While refraining from making unsustainable loans is the essence of responsible lending, information is still a complementary strategy.  A point made repeatedly at the IACL meeting at Brunel is that information should be understandable, and it can’t be understandable without product simplification.

An interesting approach to information is to demand that credit providers be able to demonstrate, through independent testing, that their customers understand their financial products.  Robin Simpson, a senior policy advisor for Consumer International, reported on the G20 project on consumer financial protection priniciples and on CI’s submission, which emphasizes this point, calling for national regulators to audit industry testing of comprehensibility.   http://www.consumersinternational.org/media/669846/cifinancialreport2011execsummary.pdf  This is a method that does not stifle creation of new financial products that are beneficial to consumers or force regulators to “run after the market,” as Lissowska put it.  It also involves taking consumers as they are, rather than expecting them to undertake courses of study to avoid unsuitable, complex financial products that even regulators have trouble understanding.

The “loans for wages” type of financial product inevitably draws a huge amount of regulatory attention.  In the US, payday lending is the most obvious example.   The phenomenon exists nearly everywhere.  For example, Claudia Lima Marques of the Federal University of Rio Grande do Sul, Brazil, discussed research evidence that 51% of consumers in her country have a need for “end of month” credit, which is provided at a legally capped rate of 30% APR, with payments withheld from future pay.  The interest rate cap under the Brazilian Consumer Credit Code limits the damage of borrowing to make ends meet, but an idea being discussed in that country is a seven-day waiting period for new credit. 

In parts of Northern Europe, text message (SMS for Short Message Service) credit has become the rage, at disclosed rates of 1000% APR or more.  Information does not seem to be having any impact.  A common use of this short-term credit is to buy a few more beers at a bar late at night.   Estonia attempted to address this credit product using a complex judicially-applied test of credit “contrary to good morals,” with subjective and objective elements.  Professor Karin Sein of the University of Tartu explained that this judicial regulation has not slowed the industry down in Estonia, but in Finland an administrative measure cutting off access to text message credit at night has had much more impact.   The comparison illustrates that effective prevention is often the best regulatory strategy, rather than deterrence through after-the-fact enforcement. 
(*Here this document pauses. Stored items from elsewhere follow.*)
About these data: all values are estimated by a machine-learned model of the named method and are neither calculated nor measured. Some random noise has been added.

For the pair binding strength (energy by which the neutral pair lies below its separate neutral constituents) of the 1NN complex of interstitial Hf with the Cr_Si substitutional defect in Si2N2O (Cmc21), estimated HSE06 yields about 6.0 eV.
Estimated HSE06 | rutile SnO2 containing Pt substituting for Sn and B substituting for Sn as nearest neighbours | binding energy (drop in energy from two distant neutral defects to one neutral pair) | 0.3 eV
For the defect in silicon made by adding a single C interstitial to a dopant-vacancy complex of composition PV, the sequential binding energy (energy with which the preformed neutral cluster holds one further neutral interstitial) at the estimated HSE06 level of theory is 4.6 eV.
The estimated r2SCAN number for the dopant segregation energy (positive if the dopant prefers the semiconductor interior to every interface site) of an extra Zr atom between lattice sites at the interface between Mo3Si and SiGe(110) (remark: an idealized interface) is -2.8 eV.
Checked the estimated r2SCAN relaxed separation energy per unit area for a layer of Cr(110) on a substrate of C-ended WC(0001) (tungsten carbide structure) with 2.7 atoms of S per square nanometre sandwiched between them (remark: not checked against measurements) and got 6.1 J/m2.
Estimated r2SCAN predicts the bulk-to-interface transfer energy (dopant energy at the best interface site minus that in the semiconductor) for the Mo interstitial at the interface that Si(001) forms with ScRu (remark: an idealized interface) to be -1.7 eV.
The estimated r2SCAN data give the best-site segregation energy (interface minus semiconductor interior) for the Pt2Sn3/Si(001) interface with C on the Si sublattice (remark: an idealized interface) as -0.15 eV.
Entry for an interface holding S at 1/2 monolayer coverage between Pt(111) and delafossite-type PdCoO2(01-12) (remark: this method has passed no lab check, and failed one on pairs that react): estimated r2SCAN+rVV10 relaxed work of adhesion = 0.9 J/m².
The estimated HSE06 number for the neutral complex binding energy of Br on a host lattice site in the first coordination shell of a single Mg atom replacing Ge in Ge is 2.62 eV.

 The developing world’s issues also provide yet another model of consumer credit and consumer law more generally.  Dr. Sothi Rachagan, vice president for academic affairs at Nilai University College, Malaysia, closed the conference with a presentation on a “consumer rights” perspective on consumer law, which involves a bottom-up demand for the right to consume safely and to organize consumer associations with rights to appear in court or in tribunals that address consumer complaints.  Participation in consumer society thus becomes a means of organization of civil society, also contributing to development that benefits consumers.   Under this approach, consumer law and development go hand in hand.  Also, a prime measure of effectiveness of consumer laws is reduction of poverty, a measure by which China and India have been success stories in recent decades, with still of course a ways to go.   Broadening the point for the developing world, a good test of consumer laws is whether they contribute to general prosperity.